Sky Guardian Beats Reaper for RAAF
The Australian Minister of Defense has announced that the MQ-9B Sky Guardian has been down-selected over the MQ-9A Reaper in Australia’s Medium Altitude Long Endurance Remotely Piloted Aircraft System (MALE RPAS) program known as AIR 7003.
The MQ-9B was selected over the Israel Aerospace Industries Heron TP and the MQ-9A Reaper. The requirement for the MALE RPAS dates to the Australian government’s Defense White Paper issued in 2016 which called for the adoption of unmanned platforms to increase the ADF’s (Australian Defence Force’s) ISR or intelligence, surveillance and reconnaissance capability both for conventional war scenarios and counter-terrorism and similar special operations.
The RAAF are also purchasing as many as six Northrop Grumman MQ-4C Tritons in their multi-intelligence or MULTI-INT variant which are optimised for ISR including signals intelligence, under their AIR 7000 Phase 1B program.
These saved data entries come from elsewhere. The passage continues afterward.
First-principles data

We ran harmonic transition-state theory on optB88-vdW//rev-vdW-DF2 on the elementary step SiH2F2* + * → SiH2F* + F* on Ru(0001) (remark: the same calculation in rev-vdW-DF2 missed its lab check on barriers; the path may rise further; it probably has a faster way to split; only an estimate, as no saddle converged; a reactant or product has no intact minimum) and found that its common logarithm of the rate constant of the back reaction in s⁻¹ per site, at 300 °C and unit coverages is 3.1.

We ran PBEsol + dilute-defect thermodynamics with r2SCAN vibrations on interstitial V in VSi2 in P6222 (in an open site, not as a dumbbell, lowest such form found) (remark: not checked against measurements) and found that its log10 c_eq (per lattice site) at 400 °C, stoichiometric composition is -39.0, its base-10 logarithm of the equilibrium number of defects per lattice site at 400 °C in off-stoichiometric material with 0.2 at.% excess silicon is -51.2 and its base-10 logarithm of the equilibrium number of defects per lattice site at 400 °C in off-stoichiometric material with 0.2 at.% excess vanadium is -30.9.

When an O atom (bonded to 1 In, 1 Ga and 2 Zn; to 1 In, 1 Ga and 1 Zn without the defect; 3.66 Å from the defect) at interstitial H (charge -1; as a hydroxyl; nearest metals Zn at 2.5 Å, Zn at 2.5 Å, Zn at 3.2 Å, Ga at 3.6 Å and In at 3.6 Å) in underdense amorphous InGaZnO4 of density 4.75 g/cm³ is calculated with HSE06 on r2SCAN geometries (remark: such values missed their lab check; a learned potential made the glass; metals trap two of the electrons, and in HSE06 such forms are almost never as stable as charge +1; the sign means little, as η is near 1), the ¹⁷O NMR quadrupolar coupling parameter C_Q is -4.05 MHz.

We ran transition-state theory on rev-vdW-DF2//r2SCAN+rVV10 on the reaction [C5H13O2Si]* + Ru(tmm)(CO)3 → [C5H13O2Si]Ru(tmm)(CO)2* + CO (Ru(tmm)(CO)3 = tricarbonyl(trimethylenemethane)ruthenium) at a full inhibitor layer of trimethoxy(propyl)silane (bound by Si(nPr)(OMe)3 + H* → SiC5H13O2* + CH4O; 1.8 per nm²), less one molecule per cell, on O-terminated TiN(111) with 1 ML O on the sites of the next N layer and H on 1/3 of the O atoms (1.62 nm² supercell, gas pressure 10 Pa) (remark: not checked against measurements; with estimated vibrations) and found that its log10 k_fwd (k_fwd in s⁻¹, adsorbed reactant) at 250 °C is -4.5.

We ran r2SCAN ΔSCF on r2SCAN+rVV10 geometries on a C atom (in C3H9Si; bonded to 3 H and Si; one of 3 alike) of reacted SiMe3(NHSiMe3) (split into C3H9Si (on O) and C3H10NSi (on Hf)) on bare monoclinic HfO2(-111) (coverage 0.76 per nm²) (remark: its lab check passed, but had no case like this; other products may be lower) and found that its C 1s binding energy (referenced to the vacuum level of the adsorbate-free surface, calibrated to one measured line) is 289.52 eV.

When Ti in place of one Si atom in the top plane of the Ru/Si-terminated CsCl-type RuSi(110) surface is calculated with RPBE on rescaled rev-vdW-DF2 geometries (remark: the same calculation in rev-vdW-DF2 missed its lab check on pure metals), the Ti_Si defect formation energy with chemical potentials from solid Ti and solid Si is -0.38 eV and the seg. energy (ref. like site at depth 4.2 Å, negative favors this site) is 0.48 eV.

When the gas-phase ion-pair formation e⁻ + GeCl2(CO) → GeCl2⁻ + CO⁺ + e⁻ is calculated with r2SCAN-D4//ωB97X-D3(BJ) (remark: not checked against measurements), the reaction threshold energy from thermochemistry at 0 K is 12.45 eV.

We ran CCSD(T)//PBE0-D3(BJ) on the gas-phase reaction GaH(NMe2)2 → Ga(NMe2)2 + H (remark: not checked against measurements) and found that its BDE at 298 K is 349.4 kJ/mol.

When the reaction CH3CH2CH2C* → CH3CH2CHC* + H* on Pt(111) is calculated with RPBE//rev-vdW-DF2 (remark: not checked against measurements), the ΔE of reaction with adsorbates at infinite separation is 0.39 eV.

When the reaction O-H* + Hf(NEtMe)4 → O-Hf(NEtMe)3* + HNEtMe (Hf(NEtMe)4 = tetrakis(ethylmethylamido)hafnium) at a full inhibitor layer of (dimethylamino)trimethylsilane (bound by SiMe3(NMe2) + H* → SiC3H9* + C2H7N; 2.8 per nm²), less one molecule per cell, on amorphous SiO2 surface bearing 4.1 OH groups per nm² (in-plane cell area 1.45 nm²) is calculated with r2SCAN+rVV10 (remark: not checked against measurements; one patch of a glass that a learned potential made; the slab has a lower form), the energy change of reaction from isolated reactants to adsorbed products is -1.74 eV and the net reaction energy with reactants and products at infinite separation is -0.96 eV.

When the reaction Ti(NMe2)4 → Ti(NMe2)3* + NMe2* (dissociative adsorption) on Mo(110) with a 0.5 ML p(2×1) O overlayer in threefold hollow sites (in-plane supercell area 1.12 nm²) is calculated with RPBE//r2SCAN+rVV10 (remark: r2SCAN+rVV10 missed its lab check on barriers; a lower path may exist), the E_a from the adsorbed state is 0.08 eV, the relative energy of the transition state (zero = separated reactants) is 1.69 eV, the E_a,rev is 0.22 eV and the overall reaction barrier, maximum energy rise from any state to a subsequent state is 1.69 eV.

When a free-standing (101) slab of polar orthorhombic (Pca21) ZrO2 with 8 cation layers (polar c axis, 3 O replaced with F (2 F per O) on each face of a 37 Å² surface cell) is calculated with r2SCAN+rVV10 (remark: not checked against measurements; it may have no barrier to the lower form; only metastable), the mean bond length of F bound to 1 cation (at the polarization's negative face) is 1.88 Å, the mean Bader charge of F bound to 1 cation (at the polarization's negative face) is -0.66 e, the average bond length of 2-fold coordinated F at the negative polar surface is 2.15 Å, the mean QTAIM charge of F coordinated by 2 cations at the negative-polarization surface is -0.77 e, the average bond length of 3-fold coordinated F at the negative polar surface is 2.32 Å and the mean QTAIM charge of F coordinated by 3 cations at the negative-polarization surface is -0.78 e.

Crystal	Symmetry	Theory	Result
trigonal SnGe2Te3	P-3m1, no. 164	r2SCAN+rVV10	mean Bader charge (Sn) 0.67 e; mean Bader charge (Ge) 0.43 e; mean Bader charge (Te) -0.51 e
monoclinic AgMgSn2Te4	P2/m, no. 10	r2SCAN+rVV10	mean Bader charge (Ag) 0.22 e; mean Bader charge (Mg) 1.61 e; mean Bader charge (Sn) 0.75 e; mean Bader charge (Te) -0.83 e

The MQ-4Cs will offer long loiter maritime surveillance, operating in concert with 15 Boeing P-8A Poseidons (replacing the AP-3C Orion) which have also been purchased to increase capability in anti-submarine warfare, maritime strike, and search and rescue along Australia’s immense coastlines.
The Defence Minister Linda Reynolds noted that the selection of the MQ-9B offered a complementary capability to the F-35 due to replace RAAF FA/18s; “Cutting-edge technology of this kind, with advanced sensors and systems, would complement advanced aircraft such as the F-35 Joint Strike Fighter and ensure that ADF maintains state-of-the-art capability.”
The decision to adopt the MQ-9B will not, however, be made until 2021/2022. It is expected the RAAF will purchase between 12 and 16 of the platforms with a program cost reported at $1.3 billion AUD ($880 million USD). MQ-9B is currently entering service with the Royal Air Force (RAF) as the Protector RG Mk1. Reports indicate that a key factor in the RAAF’s selection was the ability for the MQ-9B to be certified to fly within civilian airspace which also proved instrumental in the RAF’s decision to adopt the platform.
The Sky Guardian is able to carry 2,155kg of stores and ordnance over nine external hardpoints and 363kg internally and can operate at a ceiling of 40,000 feet. Variants of the platform are currently flown by France, Italy and the United States with Belgium, the Netherlands, Spain and the UK currently at various stages of procuring the platform.